B.C. bear shooting 'traumatized' boy

An Okanagan mother is calling for changes in the way conservation officers deal with problem bears, saying her son was traumatized when officers shot and killed a bear cub Wednesday.

An Okanagan mother is calling for changes in the way conservation officers deal with problem bears, saying her son was traumatized when officers shot and killed a bear cub Wednesday.

The shooting of the bear near the family home was a horrible experience for her son Leeum, Alyson Jones told CBC News.

"He was screaming and crying and saying, 'they shot the bear, they shot the bear,'" Jones said. "There was blood everywhere, the bear was falling down the hill … it was just heart-wrenching."  

Leeum, 10, said he was at his computer in his home in Naramata, 10 kilometres north of Penticton, when her heard the shots.
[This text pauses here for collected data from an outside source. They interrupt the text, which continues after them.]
Calculated properties

Task: estimate the rev-vdW-DF2 result for the reaction Rh(acac)(cod)* → Rh(CH3C(O)CHC(CH2)O)(cod)* + H* on Rh(111) precovered with 2.5 CH3 per nm² (1.57 nm² cell, acac: acetylacetonate, cod: 1,5-cyclooctadiene) (remark: the search may have missed a lower arrangement of the layer).
Answer: length of the breaking C-H bond in the transition state 1.41 angstrom, abs(ν<sub>imag</sub>) at the TS, rigid slab 708 cm-1, transition-state net Bader charge of the adsorbate -0.31 e and zero-point vibrational energy correction to the forward reaction barrier -0.15 eV

Q: What does rev-vdW-DF2 give for monoclinic Nb<sub>6</sub>C<sub>5</sub>?
A: The minimum C-C distance is 3.121 angstrom, the closest C-Nb contact is 2.119 angstrom and the minimum Nb-Nb distance is 3.072 angstrom.

Q: What does PBE0-D3(BJ)//ωB97X-D3(BJ) give for the electron-attachment-induced fragmentation of vapor-phase LaOF into LaF⁻ and neutral O (remark: not checked against measurements)?
A: The E<sub>th</sub> (thermochemical, 0 K) is 6.43 eV.

Q: What does ωB97M-V/SMD//B3LYP-D4 give for rupture of the silicon–oxygen bond of the low-k organosilicate model compound Si(OSiH<sub>3</sub>)(CH<sub>3</sub>)<sub>2</sub>-OSiH<sub>3</sub> by the OH⁻ anion in an aqueous medium (3 additional explicit H₂O, etchant at 1 mol L⁻¹, associative reaction path) (remark: this method missed its lab check)?
A: The ΔE<sub>elec</sub> of the reactant complex vs. separated reactants is -29.8 kJ mol⁻¹, the electronic energy of TS1 (Si–O bond formation) relative to the isolated reactants is -10.4 kJ mol⁻¹, the electronic energy of INT (adduct) relative to infinitely separated reactants is -40.9 kJ mol⁻¹, the electronic energy of TS2 (Si-O bond cleavage) relative to the separated reactants is -28.9 kJ mol⁻¹ and the electronic energy ΔE of the product complex referenced to the free reactants is -70.9 kJ mol⁻¹.

Q: What does harmonic transition-state theory on r²SCAN+rVV10//rev-vdW-DF2 give for Ti(HCl)(NH)Cl* formation from Ti(NH<sub>2</sub>)Cl<sub>2</sub>* on N/Ti-terminated TiN(100) (remark: the same calculation in rev-vdW-DF2 missed its lab check on barriers)?
A: The log10(k<sub>1</sub>/s⁻¹), forward step, T = 200 °C is -12.9, the log10(k<sub>1</sub>/s⁻¹), forward step, T = 300 °C is -8.1, the log10(k<sub>1</sub>/s⁻¹), forward step, T = 400 °C is -4.8 and the decadic logarithm of the backward rate coefficient in s⁻¹ at 300 °C is 11.7.

Task: estimate the r²SCAN ΔSCF result for As<sub>O</sub> in corundum (alumina) (charge +1, atom: O with 3 Al at 1.87 to 2.16 Å and 1 As at 1.98 Å, 2.0 Å from the defect) (remark: such values missed their lab check).
Answer: O 1s core-level shift relative to the perfect crystal 0.66 eV, initial-state term of ΔE<sub>B</sub>(O 1s) (defective minus perfect crystal) 1.50 eV and core-hole screening component of the oxygen 1s XPS chemical shift vs. the defect-free crystal -0.84 eV

Task: estimate the ωB97M-V//ωB97X-D3(BJ) result for the gas-phase dissociation P(iPr)Cl2⁻ → PCl2 + iPr⁻ (remark: not checked against measurements).
Answer: fragmentation energy at 0 K 4.02 eV

Task: estimate the ωB97M-V/SMD//B3LYP-D4 result for the second transition state in the aqueous cleavage of the In-O bond of [In(OH)3-OSi(OH)3]⁻ (a cluster model of a silicate of In) by H3PO4 (3 further explicit waters, etchant at 1 mol/L, a path on which the metal first binds the new group; at this point: H transfer).
Answer: Wiberg bond order between the central In and the leaving O 0.31, IAO partial charge of the central In 1.58 e and partial charge on the leaving oxygen from intrinsic atomic orbital analysis -0.97 e

Q: What does rev-vdW-DF2 give for an adlayer of Al(CH3) on Al/Ni-terminated NiAl(110) (0.94 nm² cell) (remark: not checked against measurements; the surface itself rearranges)?
A: The ΔE<sub>f</sub> per adsorbate at 10.7 nm^-2 vs. Al(s), CH<sub>4</sub>(g), H<sub>2</sub>(g), mean is 0.22 eV.

Q: What does RPBE//rev-vdW-DF2 give for the surface reaction CH<sub>2</sub>CHC(O)CHCCC(ads) + O(ads) → CH<sub>2</sub>CC(O)CHCCC(ads) + OH(ads) on Ir(211) (remark: not checked against measurements)?
A: The reaction energy E<sub>rxn</sub>, non-interacting separate adsorbates is 0.15 eV.

Task: estimate the DD-r²SCAN + one-dimensional multiphonon theory with HSE06 coupling result for La<sub>Hf</sub> in monoclinic hafnium oxide (M<sub>tot</sub> = 1 μ_B at q = 0, M<sub>tot</sub> = 0 μ_B at q = -1) (remark: the host also self-traps holes; from an extrapolated curve; near or past the s-wave limit, so it only shows fast capture; such values missed their lab check badly, and real capture can be far faster).
Answer: σ<sub>p</sub>(T = 300 K) for direct multiphonon capture of a hole at a defect of charge -1 1.6e-13 cm²

Q: What does PBEsol ΔSCF on r²SCAN+rVV10 geometries give for an N atom (in C9H17N2Zr; bonded to 2 C and Zr, and to Zr of the surface; one of 2 alike) of the adsorbed product of the step O-H* + ZrCp(NMe2)3 → O-Zr(C5H5)(NMe2)2* + HNMe2 on monoclinic ZrO<sub>2</sub>(-111) hydroxylated to 4.5 bridged OH groups/nm² (coverage 0.75 × 10¹⁴ cm⁻²) (remark: its lab check passed, but had no case like this; the product may have lower forms)?
A: The N 1s core ionization energy (relative to the vacuum level of the surface with no adsorbate, calibrated using one experimental peak) is 402.80 eV.

Task: estimate the r²SCAN+rVV10 on r²SCAN geometries result for the recoil ejection of CH from the surface of 4H-SiC(000-1), with one H on each top C atom (COM kick to CH along the outward normal, 3 C-Si bonds to slab, group's C at depth 1.10 Å from topmost atom, A<sub>cell</sub> = 0.98 nm², T = 0 K) (remark: not checked against measurements).
Answer: frozen-fragment dissociation energy for loss of neutral CH 10.64 eV

Q: What does r²SCAN+rVV10 give for a surface O atom (bonded to 3 Ru, and to Zr of the adsorbate; 0.2 Å above the adsorbate-free surface's top heavy atom) beside intact adsorbed ZrCl4 on Ru(0001)-p(2×2)-O (θ = 1/4, hcp sites) (coverage 0.99 × 10¹⁴ cm⁻²)?
A: The O-Ru bond length (min) is 2.12 angstrom, the maximum O–Ru bond length is 2.14 angstrom and the oxygen–zirconium bond distance to the adsorbate is 2.02 angstrom.

Task: estimate the DFT-r2SCAN result for the 24 In atoms in amorphous InGaZnO4 of low density (5.53 g/cm³) (defect-free, quenched sample 4) (remark: not checked against measurements; a learned potential made the glass).
Answer: site-to-site standard deviation of the initial-state indium 1s core-level shift 0.20 eV, initial-state min(E<sub>B</sub>) − ⟨E<sub>B</sub>⟩ for In 1s -0.43 eV and ΔBE_max(In 1s) (initial-state approximation, referenced to the site average) 0.33 eV

Q: What does r²SCAN+rVV10 give for a surface In atom (bonded to 2 F and 4 O; 2.1 Å below the surface's top heavy atom; one of 7 alike) of F-terminated bixbyite In<sub>2</sub>O<sub>3</sub>(111) (10.1 F nm⁻²) (remark: one of several forms of this termination)?
A: The In-F bond length (min) is 2.15 angstrom, the maximum In–F bond length is 2.16 angstrom, the In-O bond length (min) is 2.17 angstrom and the maximum In–O bond length is 2.28 angstrom.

"I heard a big bang and then I ran to the window," he said. "I saw the conservation officers with their big shotguns and then I saw the bear hit the ground and roll down the big steep hill."

Safety a priority

Conservation officers said the cub would not go into traps they had set and had a history of wandering into people's homes — circumstances that necessitated putting the animal down.

"If he's got a history of habituation, a history of being around and has lost his fear of man, we don't relocate the problem," conservation officer Bob Hamilton said.

Jones believes the conservation officers' procedures need to change so that other children aren't harmed.

"It needs to be done differently because [Leeum] is never going to forget that for the rest of his life," she said. "It's something that really, really traumatized him and certainly his opinion of conservation officers is really horrible and it didn't need to be that way."

Public safety is the No. 1 priority, Hamilton said.

An effort is made to warn people in an area where bears are about to be shot, but officers are not required to go door-to-door, he said.

There have been an unusually high number of reports of bears on the southeast shores of Okanagan lake this year, Hamilton said.

"We've had 358 complaints this year," he said. "Last year — the whole of the year — we only had 313. So here we are in June and we've already passed last year's stats."